All I want to do here, then, is offer some notes about several readily available films that get to the heart of the matter with clarity of thought and some high-entertainment value. Like a trail through a wood these films take us back to something of our primal fascination and fears towards nature.
Apocalypse Now
A first reference for us, then, could be Apocalypse Now (Francis Ford Coppola, 1979) in which the paintings of Henri Rousseau and Paul Gaugin find movie movement and meaning: the soldiers becoming increasingly lost , socially and spiritually. Beyond the realm of the popular American film, the filmmaker Werner Herzog engages dynamically with wilderness and frontiers in films such as Fitzcarraldo, Aguirre Wrath of God and his recent documentary Into the Wild Blue Yonder and he is now at work on a documentary about the cavepaintings of France.
Duel
In his television film Duel, Steven Spielberg pits a suburban, ordinary man against the threat of a menacing truck. The desert setting intensifies the conflict, the expanse of dust and sand emphasising the absence of any tangibly stable signs of the conscious forces of ‘civilisation’. This is a story about the terror we can experience amidst the unconscious forces of the natural world. As such, it’s a companion piece to the Peter Weir film noted below.
Akira Kurosawa’s Dreams
Akira Kurosawa, known for films such as Seven Samurai and Ikiru, to name just two of his diverse film output, produced, very late in his filmography, Akira Kurosawa’s Dreams, a feature length portmanteau movie comprised of short films, each offering some image of nature and human relations to it. Village of the Watermills and Mount Fuji in Red (Akira Kurosawa, 1990) provide two contrasting examples, seeing nature as a source of peace and nature as a source of terror. Kurosawa had established himself as a key figure in post World War Two Japanese cinema, charting the tensions of ancient and modern. Where Mount Fuji in Red is horrific (describing the moment when a nuclear power plant becomes an inferno throwing out deadly chemicals and fireballs from behind Mount Fuji.), Village of the Watermills is a serene and placid ‘prayer’ to the act of living in harmony with nature and its rhythms.
The New World
One of the films widely considered an achievement of recent popular American film has been The New World, written and directed by Terrence Malick.

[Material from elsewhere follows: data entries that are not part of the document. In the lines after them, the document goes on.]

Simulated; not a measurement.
{"formula": "Ti6C2O3N", "space_group": "C2/m", "property": "orbital make-up of the electronic states", "method": {"name": "r²SCAN, with Löwdin's projections of the states", "program": "our DFT code", "known_error": "In our tests on 61 crystals, our DFT code and VASP agreed within 0.05 eV on a centre and 1 point on a share nine times in ten, but another choice of orbitals often changes a share by 10 to 60% of itself, and typically moves a centre by 0.1 eV, or by 0.3 for an early metal's d and 0.7 for a metal's p."}, "notes": ["Our DFT code projects the states on free atoms' orbitals, made orthogonal by Löwdin's method, and our own script averages over energy, so counts and shares are approximate.", "A shell's centre is the mean energy of the middle 80% of its filled states, over all its element's atoms, and its marks are the means around their 10% and 90% points. Its count includes its share of the bonds, so a formally empty shell has one too.", "What a shell has below the lowest energy that is counted, as in the 2s bands of N, O and F, is left out, so its count can be short.", "Energies are from the Fermi level, and states are counted down to −12 eV. A shell may have gaps between its marks, so its centre is a mean and needn't be a level. Weight in a distant band can pull a mark far out, and the centre too.", "Densities of states are of both spins, and are converged to about 5%, except beside narrow peaks and in dips. Those at the Fermi level are averaged over about 0.1 eV, so beside a steep edge they take in its tail.", "The rest of the states lies in shells that aren't named, such as most elements' outer s, or in no orbital, as between the atoms. Most metals' empty p shells aren't projected on, so their neighbours' counts and shares take in part of that weight."], "values": {"filled_shells": {"Ti 3d": {"electrons_per_atom": 2.6, "centre_eV": -3.62, "lower_mark_eV": -7.6, "upper_mark_eV": -0.4}, "C 2p": {"electrons_per_atom": 3.4, "centre_eV": -4.3, "lower_mark_eV": -6.1, "upper_mark_eV": -3.5}, "O 2p": {"electrons_per_atom": 5.0, "centre_eV": -6.85, "lower_mark_eV": -8.0, "upper_mark_eV": -4.9}, "N 2p": {"electrons_per_atom": 4.2, "centre_eV": -5.76, "lower_mark_eV": -7.2, "upper_mark_eV": -4.5}}, "states_at_the_fermi_level_per_eV_per_atom": 0.43, "mean_states_per_eV_per_atom_in_ranges_from_the_fermi_level": {"−1.5 to 0 eV": 0.31, "−0.3 to 0 eV": 0.38, "0 to 0.3 eV": 0.45, "0 to 1.5 eV": 0.62}, "shares_at_the_fermi_level_percent": {"Ti 3d": 91, "O 2p": 5, "C 2p": 2, "N 2p": 1, "the rest": 2}, "states_at_the_fermi_level_per_eV_per_atom_of_its_element": {"Ti 3d": 0.79, "C 2p": 0.051, "O 2p": 0.083, "N 2p": 0.038}}, "structure": {"cell": {"a": 5.228, "b": 9.054, "c": 5.304, "beta": 109.17}, "sites": [["Ti", "4i", 0.2385, 0, 0.2251], ["Ti", "8j", 0.2438, 0.3315, 0.2261], ["C", "4g", 0, 0.1667, 0], ["O", "2c", 0, 0, 0.5], ["O", "4h", 0, 0.3333, 0.5], ["N", "2b", 0, 0.5, 0]], "relaxed_in": "r²SCAN", "starting_structure": "a calculated one from the Alexandria database"}, "ground_state": {"method": "r²SCAN", "program": "our DFT code", "energy_above_hull_meV_per_atom": 6, "magnetic_order": "none"}, "notes_on_the_results": {"notes": ["Within 1.5 eV of the Fermi level the density of states, per eV and atom and averaged over about 0.1 eV, is highest (1.32) at the upper end of that range. Within 1.5 eV of the Fermi level it is lowest (0.21) at the lower end of that range."]}, "run_times": {"this_property": ["Our DFT code, r²SCAN single point with density of states (12 atoms, 448 k-points, 2,925-point k-mesh for the density of states): 31 s on 16 vCPUs (AMD EPYC)."]}}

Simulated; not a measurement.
{"formula": "LaS2", "space_group": "Pnma", "property": "effective masses", "method": {"name": "r²SCAN without spin–orbit coupling or phonons, as the bare bands' conductivity masses, averaged over each edge's carriers at 300 K", "program": "The DFT code and BoltzTraP2 26.3.1", "known_error": "In our tests against HSE06 with spin–orbit coupling, r²SCAN's mean masses were 8% off for the electrons of 12 semiconductors and 13% off for the holes of nine, which were mostly too light."}, "notes": ["A carrier's mass is the harmonic mean over directions.", "The distance to the next band is the least at one k-point, among the states within 0.1 eV of the edge.", "Coordinates of k are in the reciprocal axes of the conventional cell."], "structure": {"cell": {"a": 8.185, "b": 16.42, "c": 4.165}, "sites": [["La", "8d", 0.1301, 0.1116, 0.2161], ["S", "4c", 0.0995, 0.25, 0.6591], ["S", "4c", 0.3939, 0.25, 0.1432], ["S", "8d", 0.1255, 0.5672, 0.2378]], "relaxed_in": "r²SCAN", "starting_structure": "a calculated one from the Materials Project"}, "values": {"electron_mass_mₑ": 0.45, "electron_masses_by_direction_mₑ": {"along a": 0.37, "along c": 0.41, "along b": 0.63}, "electron_density_of_states_mass_mₑ": 0.45, "effective_density_of_conduction_states_at_300_K_per_cm3": 7.6e+18, "conduction_bottom_at": "Γ", "distance_to_the_next_conduction_band_eV": 0.31, "hole_mass_mₑ": 0.8, "hole_masses_by_direction_mₑ": {"along a": 0.42, "along c": 0.77, "along b": 11}, "hole_density_of_states_mass_mₑ": 2.6, "effective_density_of_valence_states_at_300_K_per_cm3": 1.1e+20, "valence_top_at": "near k = (0.4, 0, 0.47)", "distance_to_the_next_valence_band_eV": 0.0}, "ground_state": {"method": "r²SCAN", "program": "dft", "energy_above_hull_meV_per_atom": 0, "magnetic_order": "none"}, "notes_on_the_results": {"notes": ["The remaining notes are on the crystal's structure and ground state.", "The crystal's relaxation began in space group Pna2_1 with 24 atoms in the primitive cell, and ended within 0.03 Å of the higher symmetry of space group Pnma.", "At its size, the gap in r²SCAN is typically 20 to 40% too narrow, by our tests, and can be under half the real one."]}, "run_times": {"this_property": ["r²SCAN single point with band energies, 6 runs (24 atoms, 40 k-points): from 16 s (bands at 28 k-points) to 2.2 min (bands at 320 k-points) on 16 vCPUs (AMD EPYC), summing to 7.5 min.", "r²SCAN single point with band energies (24 atoms, 40 k-points, bands at 1 k-point): 31 s on 4 vCPUs (AMD EPYC).", "BoltzTraP2, band interpolation and Boltzmann transport (24 atoms, 6 bands, 629 irreducible k-points): 10 s on 4 vCPUs (AMD EPYC).", "Together these used 2.0 vCPU-hours."]}}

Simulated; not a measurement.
{"formula": "RbPaOS2", "space_group": "P2_1/m", "property": "effective masses", "method": {"name": "r²SCAN+rVV10 without spin–orbit coupling or phonons, as the bare bands' conductivity masses, averaged over each edge's carriers at 300 K", "program": "The DFT code and BoltzTraP2 26.3.1"}, "notes": ["A carrier's mass is the harmonic mean over directions.", "The distance to the next band is the least at one k-point, among the states within 0.1 eV of the edge.", "A density-of-states mass gives the effective density of states at 300 K, and can lie under the conductivity mass where a band isn't parabolic.", "Values are capped at 50 mₑ. A heavier mass is only rough, and the interpolation's noise can make it far too light.", "In reality an actinide's 5f bands are much changed by spin–orbit coupling and by correlation, which are left out, so the figures for any edge that is made of them are only a rough guide.", "Coordinates of k are in the reciprocal axes of the conventional cell.", "The remaining notes are on the crystal's structure and ground state.", "Few compounds of Pa have been made, so a missing competing phase is likelier than usual.", "The gap in r²SCAN+rVV10 is typically 20 to 30% too narrow, by our tests.", "With spin–orbit coupling a gap in r²SCAN+rVV10 is usually too narrow, so it needn't be nearer the real one than the gap without."], "caution": "Some of these results are doubtful; see the notes after them.", "values": {"electron_mass_mₑ": 26, "electron_masses_by_direction_mₑ": {"along b": 17, "at 3° from c": 19, "at 3° from the normal to the bc plane": "over 50"}, "electron_density_of_states_mass_mₑ": 22, "effective_density_of_conduction_states_at_300_K_per_cm3": 2.6e+21, "conduction_bottom_at": "near k = (0.23, 0.17, 0.04)", "distance_to_the_next_conduction_band_eV": 0.0, "hole_mass_mₑ": 4.0, "hole_masses_by_direction_mₑ": {"at 7° from [101]": 2.5, "along b": 3.6, "at 15° from [10−1]": 15}, "hole_density_of_states_mass_mₑ": 5.5, "effective_density_of_valence_states_at_300_K_per_cm3": 3.2e+20, "valence_top_at": "zone-boundary point k = (0.5, 0, 0)", "distance_to_the_next_valence_band_eV": 0.04}, "structure": {"cell": {"a": 7.701, "b": 4.134, "c": 8.853, "beta": 105.75}, "sites": [["Rb", "2e", 0.1973, 0.25, 0.3101], ["Pa", "2e", 0.3085, 0.25, 0.8208], ["O", "2e", 0.0572, 0.25, 0.7656], ["S", "2e", 0.6592, 0.25, 0.3639], ["S", "2e", 0.6762, 0.25, 0.9615]], "relaxed_in": "r²SCAN+rVV10", "starting_structure": "a calculated one from the Alexandria database"}, "ground_state": {"method": "r²SCAN+rVV10", "program": "dft", "energy_above_hull_meV_per_atom": 56, "magnetic_order": "none"}, "notes_on_the_results": {"notes": ["Electrons, whose edge lies at a point near k = (0.23, 0.17, 0.04): 17.0 mₑ along b, 19.1 at 3° from c and 200 at 3° from the normal to the bc plane, with a harmonic mean of 25.8. Their density-of-states mass, with all bands and valleys, is 21.9 mₑ. At the edge's own wavevector, the next band lies 0.13 eV higher. Among the states within 0.1 eV of the edge, that vertical distance falls to zero."], "on_the_method": {"known_error": "We have no test on bands as narrow as its electrons' and holes', whose masses depend strongly on the functional, and whose real carriers often hop as small polarons."}}, "run_times": {"this_property": ["r²SCAN+rVV10 single point with band energies, 5 runs (10 atoms, 36 k-points): from 5 s (bands at 63 k-points) to 9 s (bands at 70 k-points) on 16 vCPUs, summing to 33 s.", "r²SCAN+rVV10 single point with band energies (10 atoms, 36 k-points, bands at 2 k-points): 10 s on 4 vCPUs (Intel Xeon).", "BoltzTraP2, band interpolation and Boltzmann transport (10 atoms, 11 bands, 390 irreducible k-points): 7 s on 4 vCPUs (AMD EPYC).", "Together these used 9.9 vCPU-minutes."]}}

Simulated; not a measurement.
{"formula": "CaAg2ZrF8", "space_group": "Pmmm", "property": "spin–orbit splittings at the band edges", "method": {"name": "r²SCAN with spin–orbit coupling", "program": "dft", "known_error": "In our tests on 11 semiconductors with no atom heavier than tellurium, r²SCAN's split-off energies were typically 5% under the measured ones (in Carrier and Wei, arXiv:cond-mat/0403409), while its gaps are usually too narrow, and its spin splittings have had only one test against measurement (Sakano et al., arXiv:1205.3005)."}, "notes": ["The bands, and so the gap, were made self-consistent with spin–orbit coupling, with no atom moved.", "The crystal has an inversion, which with time reversal keeps every level twofold, so no band's spins are split.", "Coordinates of k are in the reciprocal axes of the conventional cell.", "The remaining notes are on the crystal's structure and ground state.", "r²SCAN puts Cu's and Ag's filled d levels too high, so such a compound's gap is typically 1 to 2 eV too narrow, and can close."], "values": {"r²SCAN_gap_without_the_coupling_eV": 2.97, "r²SCAN_gap_with_the_coupling_eV": 2.9, "valence_top_at": "zone-boundary point k = (0.5, 0, 0.5)", "conduction_bottom_at": "Γ", "valence_spin_splitting_meV": 0, "valence_spin_splitting_coefficient_α_eV_Å": 0, "conduction_spin_splitting_meV": 0, "conduction_spin_splitting_coefficient_α_eV_Å": 0}, "structure": {"cell": {"a": 3.732, "b": 5.867, "c": 7.608}, "sites": [["Ag", "2q", 0, 0, 0.235], ["Ca", "1f", 0.5, 0.5, 0], ["Zr", "1h", 0.5, 0.5, 0.5], ["F", "2m", 0, 0.2729, 0], ["F", "2n", 0, 0.3023, 0.5], ["F", "4v", 0.5, 0.2889, 0.2815]], "relaxed_in": "r²SCAN", "starting_structure": "a calculated one from the Alexandria database"}, "ground_state": {"method": "r²SCAN", "program": "dft", "energy_above_hull_meV_per_atom": 61, "magnetic_order": "none"}, "notes_on_the_results": {"notes": ["Without the coupling, neither edge is a threefold level that lies clear of the other bands, so no split-off energy is given."]}, "run_times": {"this_property": ["r²SCAN+SOC single point with band energies (12 atoms, 48 k-points, with a search for the band edges over many further k-points): 9 s on 16 vCPUs (AMD EPYC)."]}}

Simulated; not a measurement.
{"formula": "ScZn2Al", "space_group": "Ama2", "property": "electric field gradients and quadrupole couplings", "method": {"name": "r²SCAN", "program": "dft", "known_error": "In our tests on 74 crystals, 83 quadrupole couplings of various elements lay typically 10% from the measured ones, and within 25% four times in five, though small ones can be far off."}, "notes": ["The gradients are for atoms at rest. Vzz is the tensor's principal value of largest size. A coupling is the size of eQVzz/h, for the isotope's tabulated quadrupole moment Q (Stone, IAEA, INDC(NDS)-0833, 2021). A site's number counts its element's sites in the structure's order."], "caution": "Some of these results are doubtful; see the notes after them.", "values": {"sites": {"Sc": {"Vzz_1e21_V_per_m2": 0.91, "asymmetry": 0.71, "isotope": "45Sc", "quadrupole_coupling_size_MHz": 4.85, "highest_NQR_line_MHz": 0.982}, "Zn1": {"Vzz_1e21_V_per_m2": 3.34, "asymmetry": 0.2, "isotope": "67Zn", "quadrupole_coupling_size_MHz": 9.84, "highest_NQR_line_MHz": 2.93}, "Zn2": {"Vzz_1e21_V_per_m2": 3.44, "asymmetry": 0.48, "isotope": "67Zn", "quadrupole_coupling_size_MHz": 10.2, "highest_NQR_line_MHz": 2.93}, "Al": {"Vzz_1e21_V_per_m2": 2.18, "asymmetry": 0.22, "Vzz_axis": "at 33° to its shortest bond (to Zn)", "isotope": "27Al", "quadrupole_coupling_size_MHz": 7.71, "highest_NQR_line_MHz": 2.29}}}, "structure": {"cell": {"a": 4.448, "b": 10.031, "c": 5.874}, "sites": [["Sc", "4b", 0.25, 0.1623, 0], ["Zn", "4b", 0.25, 0.166, 0.4968], ["Zn", "4b", 0.25, 0.4188, 0.7636], ["Al", "4b", 0.25, 0.4175, 0.2318]], "relaxed_in": "r²SCAN", "starting_structure": "a calculated one from the Open Quantum Materials Database"}, "ground_state": {"method": "r²SCAN", "program": "dft", "energy_above_hull_meV_per_atom": 49, "magnetic_order": "none"}, "notes_on_the_results": {"notes": ["By Löwdin's projections, Al's p orbital along the axis of Vzz holds 0.93 electrons, and the two across it 0.97 each on average. These counts move charge from anions to cations, so they compare only between sites with like neighbours, and to about 0.03 electron. In our tests an imbalance of under 0.2 electron followed the gradient poorly.", "At Sc, Zn1 and Zn2, a coarser mesh of k-points may change the gradient by up to a quarter, or by 0.04 × 10²¹ V/m² where it is small."]}, "run_times": {"this_property": ["r²SCAN single point with electric field gradients, 2 runs (8 atoms): 20 s (1,536 k-points) and 27 s (3,024 k-points) on 16 vCPUs (Intel Xeon).", "r²SCAN single point (8 atoms, 756 k-points): 69 s on 4 vCPUs (Intel Xeon).", "Together these used 17 vCPU-minutes."]}}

Malick’s handful of films explore ways of picturing nature and connecting it to human behaviour. The New World explores this in a particularly overt way. Indeed, Malick’s mode connects his work, I think, to the American literary and visual movement of Transcendentalism. His is popular filmmaking that works towards fracturing the narrative expectations of what we’re so familiar with. In Malick’s war film The Thin Red Line (1998) the opening words that we hear are “What’s this war at the heart of nature ?” It’s a direct effort to use the concreteness of film to get at the more gossamer aspects of our emotional lives.
Picnic At Hanging Rock
Picnic at Hanging Rock is considered an Australian classic, exploring the tensions between what we might consider ‘real’ Australia and an imported European tradition of genteel ‘civilisation’. Nature becomes a place to be feared, totally bound up in mystery and a sense of dream. The film’s opening images are static, showing views of the Australian wilderness and specifically of Hanging Rock. The first ‘moving image’ we see is of tall grass in the foreground from which the camera tilts up to reveal a European- looking mansion. On the soundtrack lines from Edgar Allan Poe are spoken “ What we see and what we seem are a dream.” Picnic is the most delicately realised horror film you can imagine. As one of the film’s character says of the titular location: “I never thought it would be so nasty or I wouldn’t have come.”
Endnote
I haven’t walked the woods of Wimbledon Common in a while but I still make sure to visit the woods near where I now live. In these walks, the sunlight flickers through the trees just as light flickers through film whipping across a projector’s lens.